Output all of the records exactly as written.

┄┄┄┄┄┄

Calculated properties

formula; symmetry; case; measured; functional; remark; result
ordered Ba0.5Sr0.5HfO3; Fm-3m, cubic; -; -; WC; -; harmonic mean of the directional hole effective masses 1.192 m_0
Pb2RuNbO6; P4/mbm, tetragonal; -; -; DFT (LDA); doubtful: it includes the strain energy of another functional's geometry; formation energy -1.87 eV atom⁻¹
Cu2CdSiSe4; I-4, tetragonal; -; -; PET-MAD-S 1.6 (machine-learned potential); -; "second-order elastic constant C44 32.33 GPa; Poisson's ratio (Voigt–Reuss–Hill average) 0.332; polycrystalline longitudinal sound velocity 4.184 km/s; polycrystalline transverse sound velocity 2.096 km/s; θ_D from the mean sound velocity 247.9 K"
In3P2As; P3m1; -; -; DFT-r2SCAN; -; calculated E_gap 0.67 eV
ordered MgZr0.5Ti0.5O3; P4/mmm, tetragonal; -; -; DFT-PBEsol; doubtful; harmonic mean of the directional hole effective masses 1.578 m_0
ordered Ga0.5Al0.5P; P3m1, trigonal; -; -; AM05; -; average volume per atom 20.3 Å3/atom
BaSnHf2O6; P4/mmm; -; -; SevenNet-0 (machine-learned potential); -; formation energy -2.94 eV atom⁻¹
sphalerite-type cadmium selenide; -; ε_biax = -1.5% in the (111) plane; unstrained CdSe (P63mc): volume = 28.05 Å³/atom (diffraction); PBE+D4; -; average volume per atom 28.4 Å3/atom
Sn4Si4C5Ge3; P3m1; -; -; rev-vdW-DF2; -; "lattice parameter along the a axis 3.447 Å; c 26.91 Å; mass density 5.189 g/cm3; mean distance to the closest neighbouring atom 2.104 Å; shortest C nearest-neighbour distance 1.842 Å; distance from C to its farthest first-shell neighbor 2.171 Å"
TiCrAlC; P-6m2, hexagonal; P3m1 ordered phase, 0% dissimilar pairs; -; MACE-MPA-0 (machine-learned potential); -; incompressibility 161 GPa
wurtzite indium nitride; -; -; volume = 15.39 Å³/atom (diffraction); r2SCAN+rVV10; -; average volume per atom 15.5 Å3/atom
ordered Sn0.5Si0.5O2; Cmmm, orthorhombic; (010) in-plane biaxial strain of +1.5%, no out-of-plane cell relaxation; -; GW (G₀W₀@PBE); -; calculated minimum direct energy gap 3.598 eV
LaTiPt2; Fm-3m; -; -; DFT-PBE; "not the ground state; doubtful"; maximum site-projected spin moment 0.937 Bohr magnetons
ordered W0.5Mo0.5Se2; Pmma, orthorhombic; ε_biax = +1% in the (001) plane; -; PBE+D3(BJ); -; "distance from Mo to its farthest first-shell neighbor 2.535 Å; strain component in the direction normal to (001) -0.262 %"
ScGe2SbSe5; P3m1, trigonal; -; -; DFT-r2SCAN; doubtful; m_e* 0.29 m_0
ordered In0.25Ga0.75BO3; R32, rhombohedral; -; -; DFT-PBEsol; doubtful; harmonic mean of the directional hole effective masses 3.323 m_0
CaCl2; Fm-3m; +1% biaxial strain in the (001) plane; -; PBE+D4; -; "E(ε) − E(0) 1.584 meV atom⁻¹; mean in-plane stress (negative in compression) 1.001 GPa"
W3SnS7Se; P3m1, trigonal; at the lattice parameters of W3VS7Se; -; rev-vdW-DF2; -; density of states N(E) averaged over approximately E_F ± 0.4 eV 0.132 states/eV per atom
ordered Hg0.2Zn0.8S; R3m, rhombohedral; -; -; DFT-PBEsol; without LO-TO splitting; highest-frequency Γ mode without LO–TO splitting 339 cm^-1
RuCoNi2Si8; R-3m; -; -; MACE-MPA-0 (machine-learned potential); -; formation energy -0.39 eV atom⁻¹
NaCaAlAs2; Pmmm, orthorhombic; -; -; PBE+D4; doubtful: the k-mesh, or the interpolation on it, may be too coarse; density of states N(E) averaged over approximately E_F ± 0.2 eV 0.482 states/eV per atom
cubic cadmium fluoride; -; under 12 GPa; CdF2 (Fm-3m) at ambient pressure: volume = 13.03 Å³/atom (diffraction); PBE+D3; -; average volume per atom 12.4 Å3/atom
Sr3MgPtO6; R-3c, rhombohedral; -0.8% axial strain in the [1-100] direction; -; DFT-PBE; doubtful; m_e* 5.49 m_0
NiAs-type chromium antimonide; -; -; band gap = 0 eV (metallic, no gap); DFT (LDA); -; calculated E_gap 0.00 eV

┄┄┄┄┄┄

*ANSWER SECTION*.
Calculated properties

formula; symmetry; case; measured; functional; remark; result
ordered Ba0.5Sr0.5HfO3; Fm-3m, cubic; -; -; WC; -; harmonic mean of the directional hole effective masses 1.192 m_0
Pb2RuNbO6; P4/mbm, tetragonal; -; -; DFT (LDA); doubtful: it includes the strain energy of another functional's geometry; formation energy -1.87 eV atom⁻¹
Cu2CdSiSe4; I-4, tetragonal; -; -; PET-MAD-S 1.6 (machine-learned potential); -; "second-order elastic constant C44 32.33 GPa; Poisson's ratio (Voigt–Reuss–Hill average) 0.332; polycrystalline longitudinal sound velocity 4.184 km/s; polycrystalline transverse sound velocity 2.096 km/s; θ_D from the mean sound velocity 247.9 K"
In3P2As; P3m1; -; -; DFT-r2SCAN; -; calculated E_gap 0.67 eV
ordered MgZr0.5Ti0.5O3; P4/mmm, tetragonal; -; -; DFT-PBEsol; doubtful; harmonic mean of the directional hole effective masses 1.578 m_0
ordered Ga0.5Al0.5P; P3m1, trigonal; -; -; AM05; -; average volume per atom 20.3 Å3/atom
BaSnHf2O6; P4/mmm; -; -; SevenNet-0 (machine-learned potential); -; formation energy -2.94 eV atom⁻¹
sphalerite-type cadmium selenide; -; ε_biax = -1.5% in the (111) plane; unstrained CdSe (P63mc): volume = 28.05 Å³/atom (diffraction); PBE+D4; -; average volume per atom 28.4 Å3/atom
Sn4Si4C5Ge3; P3m1; -; -; rev-vdW-DF2; -; "lattice parameter along the a axis 3.447 Å; c 26.91 Å; mass density 5.189 g/cm3; mean distance to the closest neighbouring atom 2.104 Å; shortest C nearest-neighbour distance 1.842 Å; distance from C to its farthest first-shell neighbor 2.171 Å"
TiCrAlC; P-6m2, hexagonal; P3m1 ordered phase, 0% dissimilar pairs; -; MACE-MPA-0 (machine-learned potential); -; incompressibility 161 GPa
wurtzite indium nitride; -; -; volume = 15.39 Å³/atom (diffraction); r2SCAN+rVV10; -; average volume per atom 15.5 Å3/atom
ordered Sn0.5Si0.5O2; Cmmm, orthorhombic; (010) in-plane biaxial strain of +1.5%, no out-of-plane cell relaxation; -; GW (G₀W₀@PBE); -; calculated minimum direct energy gap 3.598 eV
LaTiPt2; Fm-3m; -; -; DFT-PBE; "not the ground state; doubtful"; maximum site-projected spin moment 0.937 Bohr magnetons
ordered W0.5Mo0.5Se2; Pmma, orthorhombic; ε_biax = +1% in the (001) plane; -; PBE+D3(BJ); -; "distance from Mo to its farthest first-shell neighbor 2.535 Å; strain component in the direction normal to (001) -0.262 %"
ScGe2SbSe5; P3m1, trigonal; -; -; DFT-r2SCAN; doubtful; m_e* 0.29 m_0
ordered In0.25Ga0.75BO3; R32, rhombohedral; -; -; DFT-PBEsol; doubtful; harmonic mean of the directional hole effective masses 3.323 m_0
CaCl2; Fm-3m; +1% biaxial strain in the (001) plane; -; PBE+D4; -; "E(ε) − E(0) 1.584 meV atom⁻¹; mean in-plane stress (negative in compression) 1.001 GPa"
W3SnS7Se; P3m1, trigonal; at the lattice parameters of W3VS7Se; -; rev-vdW-DF2; -; density of states N(E) averaged over approximately E_F ± 0.4 eV 0.132 states/eV per atom
ordered Hg0.2Zn0.8S; R3m, rhombohedral; -; -; DFT-PBEsol; without LO-TO splitting; highest-frequency Γ mode without LO–TO splitting 339 cm^-1
RuCoNi2Si8; R-3m; -; -; MACE-MPA-0 (machine-learned potential); -; formation energy -0.39 eV atom⁻¹
NaCaAlAs2; Pmmm, orthorhombic; -; -; PBE+D4; doubtful: the k-mesh, or the interpolation on it, may be too coarse; density of states N(E) averaged over approximately E_F ± 0.2 eV 0.482 states/eV per atom
cubic cadmium fluoride; -; under 12 GPa; CdF2 (Fm-3m) at ambient pressure: volume = 13.03 Å³/atom (diffraction); PBE+D3; -; average volume per atom 12.4 Å3/atom
Sr3MgPtO6; R-3c, rhombohedral; -0.8% axial strain in the [1-100] direction; -; DFT-PBE; doubtful; m_e* 5.49 m_0
NiAs-type chromium antimonide; -; -; band gap = 0 eV (metallic, no gap); DFT (LDA); -; calculated E_gap 0.00 eV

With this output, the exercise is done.